**Your task:** According to the source extract on writing Glimpses of Symmetry, what subject was the author's specific block related to?

**Source extract:**
##############################
I have in general eschewed too many comments about the process of writing this book. Glimpses of Symmetry is meant to be a book about Group Theory, not a book about writing a book ^{[1]}. However, here I am going to make an exception. Has there ever been a book written where the author has not suffered from writers’ block at some point? My guess is there are probably few of these; Glimpses of Symmetry is not an exception to the rule. My specific block was related to Quantum Mechanics. As advertised in the Introduction, this book is primarily about Mathematics, not Physics. However, the motivation behind telling the story that I have been trying to tell is of course Physicsbased and relates to explaining the role that Group Theory plays in the Standard Model of Particle Physics. Given this Mathematics / Physics dichotomy, the sort of questions I have got caught up on have been as follows:
Just how much of Quantum Mechanics (and Quantum Field Theory) do I want to include in the text?
 Quite a lot, so that the actual role of SU(3) × SU(2) × U(1) is laid bare?
 A handwavy outline (something common to many a book discussing Quantum Mechanics), which is just about enough of a framework on which to hang the Mathematics?
 Or something in between these two extremes?
##############################
**Information shown:**

* hafnium lanthanum silicon oxynitride glass (Hf0.37La0.37Si0.26O1.656N0.106): ML-r2SCAN+rVV10 (remark: a learned potential made the glass) mass density 6.5 g cm⁻³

| crystal | symmetry | case | functional | remark | result |
|---|---|---|---|---|---|
| ZrAuMgGa | F-43m | - | ML-DFT (r2SCAN) | - | interband ε_2 at 2 eV 14.6 |
| Cs4Rb2Ti3Cl18 | Fm-3m | at 300 K | ML-r2SCAN+rVV10 | - | thermal-conductivity-weighted median phonon lifetime 6.3 ps |
| Ca3MgCo2 | P4/mmm | - | ML-DFT (r2SCAN) | - | reflectivity at 450 nm 56.7 % |
| BiP3H4Br16 | P-62m | - | ML-r2SCAN+rVV10 shifted to the HSE06 gap | - | Δn at 589 nm 0.046 |
| OsRuBi4 | P2/m | - | ML-DFT (r2SCAN) | - | RMS Fermi velocity 4.31 ×10⁵ m/s |
| Li12ZnCoO8 | Pm | at 300 K | ML-r2SCAN+U | - | percentage contribution of tunneling to thermal conductivity 17.9 |
| InSe | P63/mmc | Br substitutional on Se | ML-hybrid DFT (HSE06) | further charges may be stable | (+/0) level's depth below the conduction band minimum 0.03 eV |
| NbH2 contact to diamond(001) | - | - | ML-r2SCAN with HSE06 band edges | this method failed a lab check | E_F − E_v at the interface 1.09 eV |
| Ra2ZrTiO6 | Fm-3m | - | ML-DFT (r2SCAN) | - | first-moment Debye temperature 546 K |
| MnPt5Au6 | Immm | - | ML-DFT (r2SCAN) | - | magnetic polarization J 0.253 T |
| Ca3In2Ga10Fe14Au7 | Immm | - | ML-DFT (r2SCAN) | - | interband ε_2 at 1.25 eV 30.8 |
| CuIBiTe6 | R-3m | - | ML-r2SCAN+U | - | net magnetic moment μ 0.000 Bohr magnetons per atom |
| Ti3NiRh | P21/m | - | ML-DFT (r2SCAN) | - | resistivity–mean free path product (ρλ) 21.3 ×10⁻¹⁶ Ω m² |
| Ba4Sc12Ga4PdC2O3 | P3m1 | - | ML-DFT (r2SCAN) | - | interband ε_2 at 2 eV 14.2 |
| Au3Sn2Ga2 | C2/m | - | ML-DFT (r2SCAN) | - | volume-specific absorption cross-section σ_abs/V of a small sphere in H₂O (400–700 nm) 10.9 μm²/μm³ |
| Na2NiRhO4 | P2/c | - | ML-hybrid DFT (HSE06) | - | predicted E_g (with SOC) 1.13 eV |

Sr3BN3 [P63/mmc], Sr migration by the vacancy mechanism, charge: 2, path: the easiest | ML-r²SCAN on a learned potential's paths | diffusion energy barrier 0.97 eV
(010) intermetallic HoRhPt surface [Pnma] | ML-r2SCAN meta-GGA | workfunction 3.96 eV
Properties predicted by machine learning for materials that may not exist:

ML-HSE06 on a learned potential's paths run on tetragonal Ni6TeS3O6 (I-42d, tetragonal), Ni(i) migration, ion charge: 2, path: the easiest finished: migration barrier = 0.9 eV
ML-r2SCAN+U on a learned potential's paths run on rhombohedral PdCrS2 (R-3m, rhombohedral), S(i) migration, path: the easiest finished: migration barrier = 0.6 eV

Machine-learning estimates for known or invented materials:

In0.5Al0.5P/GaAs0.8125Sb0.1875 on AlAs0.875Sb0.125(001) | ML-HSE06 + spin-orbit coupling (remark: this method failed a lab check) | electron barrier from the first layer into the second -0.21 eV
RhNiMgSc in P4mm | ML-r2SCAN meta-GGA | formation energy -0.58 eV/atom
TiYO3 in Cc, (10-1) surface plane | ML-r2SCAN+U+rVV10 | ionization potential 3.21 eV
VSeF3 in P2_1/c, for T = 300 K | ML-r2SCAN+U | isotopically pure lattice thermal conductivity 1.50 W/(m K)
β-Ga2O3/β-In0.5Ga1.5O3 on β-Al0.5Ga1.5O3(010) | an ML model of a dielectric-dependent hybrid + spin-orbit coupling (remark: this method failed a lab check) | electron barrier from the first layer into the second -0.56 eV
amorphous Ge10Si10P12Se68 | ML-r2SCAN+rVV10 (remark: a learned potential made the glass) | density 3.72 g/cm³
Zr2Pd on top of GaAs (110) | ML-r2SCAN meta-GGA | interface energy -0.25 J/m²
Na2Sr2Ag2GeBi3 in P3m1 | ML-r2SCAN meta-GGA | predicted band gap 0.00 eV
PdNbS3 in C2/m | ML-r2SCAN+rVV10 | shear modulus 21.5 GPa
Ga2Mo4N3 in P-6m2, (10-10) surface plane | ML-r2SCAN meta-GGA | surface energy 1.87 J/m2
CrIn2ScO6 in R3 | ML-r2SCAN+U | formation energy -2.51 eV/atom
Sr3HoRhO6 in R-3c | ML-r2SCAN and HSE06 | electronic permittivity 4.10
C in the Ni matrix (T = 500 K) | ML-r2SCAN meta-GGA | free energy of segregation to grain boundaries -0.82 eV
Au2S3 in P-6 | ML-r2SCAN and r2SCAN+rVV10 | static dielectric constant 9.1
amorphous As21Si10Se42Te27 | ML-HSE06 hybrid DFT (remark: a learned potential made the glass) | predicted gap without tail states 1.91 eV
amorphous tin tantalum boron zinc oxide (Sn0.39Ta0.3B0.2Zn0.11O1.94) | ML-r2SCAN+rVV10 (remark: a learned potential made the glass) | density 6.32 g/cm³
YCuSnSeS2 in Cmcm, As on S's site | ML-r2SCAN with HSE06 band edges (remark: further charges may be stable) | transition level above valence band (0/-1) 0.21 eV
GaGeH3CO3 in R-3, (01-12) surface plane, from the bulk band edges | ML-r2SCAN meta-GGA | ionization potential 7.06 eV
C7H4N3OTl in P-1 | ML-r2SCAN+rVV10 | hole mass 4.4 m_e
ScSi2Te4 in Fdd2 | ML-r2SCAN+rVV10 | shear modulus 14.2 GPa
MnSc4 in Cmmm | ML-r2SCAN, quasi-harmonic to first order | mean linear thermal expansion at 300 K by r2SCAN 11.8 10⁻⁶/K
C20H14 in P2_1, (001) surface plane, from the bulk band edges | ML-r2SCAN meta-GGA | ionization potential 4.89 eV
GaP–Ge0.1875Si0.8125 heterointerface grown on Si0.25Ge0.75(001) | ML-HSE06 + spin-orbit coupling (remark: this method failed a lab check) | electron barrier from the first layer into the second -0.46 eV
amorphous Co-B-Al alloy (17 at.% B and 7 at.% Al, balance Co) | ML-r2SCAN meta-GGA (remark: a learned potential made the glass) | density 7.97 g/cm³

Estimates, from a fitted model

ML-estimated hardness [HV]:
Al2B25 = 3225
ZrSi3 = 994
Ga1 P2 Zn1 = 810
Si0.96Sn0.04 = 925
Si3W = 1200
P63/mcm Zr5Cu0.9435Au0.0095Sn3 = 498
YbO2 = 918
CaB1.8Ge0.2 = 1429
V0.39Hf0.61C = 3254
V5GeB2 = 1785
Cd0.85Zn0.15Te = 78
Gd2.99Nd0.01Sc1.994Cr0.006Ga3O12 = 1196
Cr0.8Fe0.2 = 578
B4 Cr2 Mo1 = 1986
V1.92Mn1.08 = 689
Al1 Au1 = 333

Formula, Space group, System, Theory, Result
Be1 Ge1 S4 Te2, Pc, "Vac(Be)^0, Be-rich", ML-r2SCAN meta-GGA, energy of formation 3.09 eV
1L-phosphorene supported on Sn(101), -, -, ML-r2SCAN+rVV10, W_ad (unrelaxed) 0.45 J/m2
Ge1 Ti2, Pnma, (201) surface plane, ML-r2SCAN meta-GGA, electron work function 4.03 eV
Y2Cu2O5, Pnma, -, ML-r2SCAN meta-GGA, compression modulus 129 GPa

Task: estimate the ML-r2SCAN+rVV10 result for CrF₁₂N₄O₄Pd (Pmc2₁).
Answer: electron effective mass m* 21.8 mₑ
ML-r2SCAN gives Mo$_3$Al on a-SiO$_2$ (remark: a learned potential made the glass; this method failed a lab check) an effective gate work function φ$_m$,eff of 4.0 eV.
ML-r2SCAN predicts that AlW on a-HfO$_2$, with 4.5 interfacial O atoms per nm² (remark: a learned potential made the glass; this method failed a lab check) has an effective gate work function φ$_m$,eff of 3.8 eV.
ML-r2SCAN gives crystalline NbZrC$_2$ on a-HfO$_2$ (remark: a learned potential made the glass; this method failed a lab check) an effective gate work function φ$_m$,eff of 4.0 eV.
ML-r2SCAN predicts that Ta$_3$Y on a-ZrO$_2$ (remark: a learned potential made the glass; this method failed a lab check) has an effective gate work function φ$_m$,eff of 3.6 eV.
ML-r2SCAN predicts that crystalline Ti3AgN4 on a ZrO2 substrate (remark: a learned potential made the glass; this method failed a lab check) has an effective gate work function φ$_m$,eff of 3.9 eV.
ML-r2SCAN predicts that crystalline Ti$_3$AlN$_4$ on a-ZrO$_2$, with 2 interfacial O atoms per nm² (remark: a learned potential made the glass; this method failed a lab check) has an effective gate work function φ$_m$,eff of 3.9 eV.
ML-r2SCAN predicts that crystalline TaZrN2 on amorphous Al2O3 (remark: a learned potential made the glass; this method failed a lab check) has an effective gate work function φ$_m$,eff of 4.5 eV.
ML-r2SCAN predicts that crystalline W$_3$Al on a-HfO$_2$, with 7 interfacial O atoms per nm² (remark: a learned potential made the glass; this method failed a lab check) has an effective gate work function φ$_m$,eff of 4.1 eV.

# Neural-network predictions for materials that may not exist (not calculations)

Crystal & Space group & System & Theory & Remark & Result \\
\hline
amorphous Si52Ca21Bi17B10 oxide & - & - & ML-r2SCAN+rVV10 & a learned potential made the glass & formation energy -2.8 eV/atom \\
Nb5Ni15BiP12S2 & P1 & - & ML-r2SCAN & - & shear modulus 73 GPa \\
MgAg(100) on a MgSiAs$_{2}$(110) substrate, fit 3 & - & - & ML-r2SCAN+rVV10 with HSE06 band edges & this method failed a lab check & electron barrier 0.7 eV \\
ScB$_{10}$W$_{10}$C$_{6}$ & P-4m2, tetragonal & - & ML-r2SCAN & - & mean linear thermal expansion at 300 K 5 ppm/K \\
Rb$_{2}$AlP$_{2}$S$_{7}$ & C2/m, monoclinic & - & ML-HSE06 & - & predicted band gap 3.4 eV \\
BaCoOSe & Cmcm, orthorhombic & (111) surface plane, from the bulk band edges & ML-HSE06 & - & ionization energy 4.8 eV \\
Fr$_{2}$CoF$_{4}$ & I4/mmm, tetragonal & - & ML-r2SCAN & - & predicted band gap 1.9 eV \\
Fe(110) on Si3N4(10−10) (α-silicon nitride structure) & - & - & ML-r2SCAN+rVV10 with HSE06 band edges & - & electron barrier 3.7 eV \\
BaLa$_{2}$O$_{4}$ & Cmcm, orthorhombic & (130) surface plane, from the bulk band edges & ML-r2SCAN+rVV10 & - & ionization energy 4.1 eV \\
B(10-11)/PbZrO$_{3}$(001) interface & - & - & ML-r2SCAN+rVV10 & this method failed a lab check & work of separation 2.5 J/m² \\
CsAlF$_{4}$ & P-62m, hexagonal & (10-10) surface plane, from the bulk band edges & ML-HSE06 & - & ionization energy 9.1 eV \\
Al$_{3}$NbNi$_{4}$ & P4/mmm, tetragonal & - & ML-r2SCAN & - & plasma frequency 5.1 eV \\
##############################
**Solved problem:** Quantum Mechanics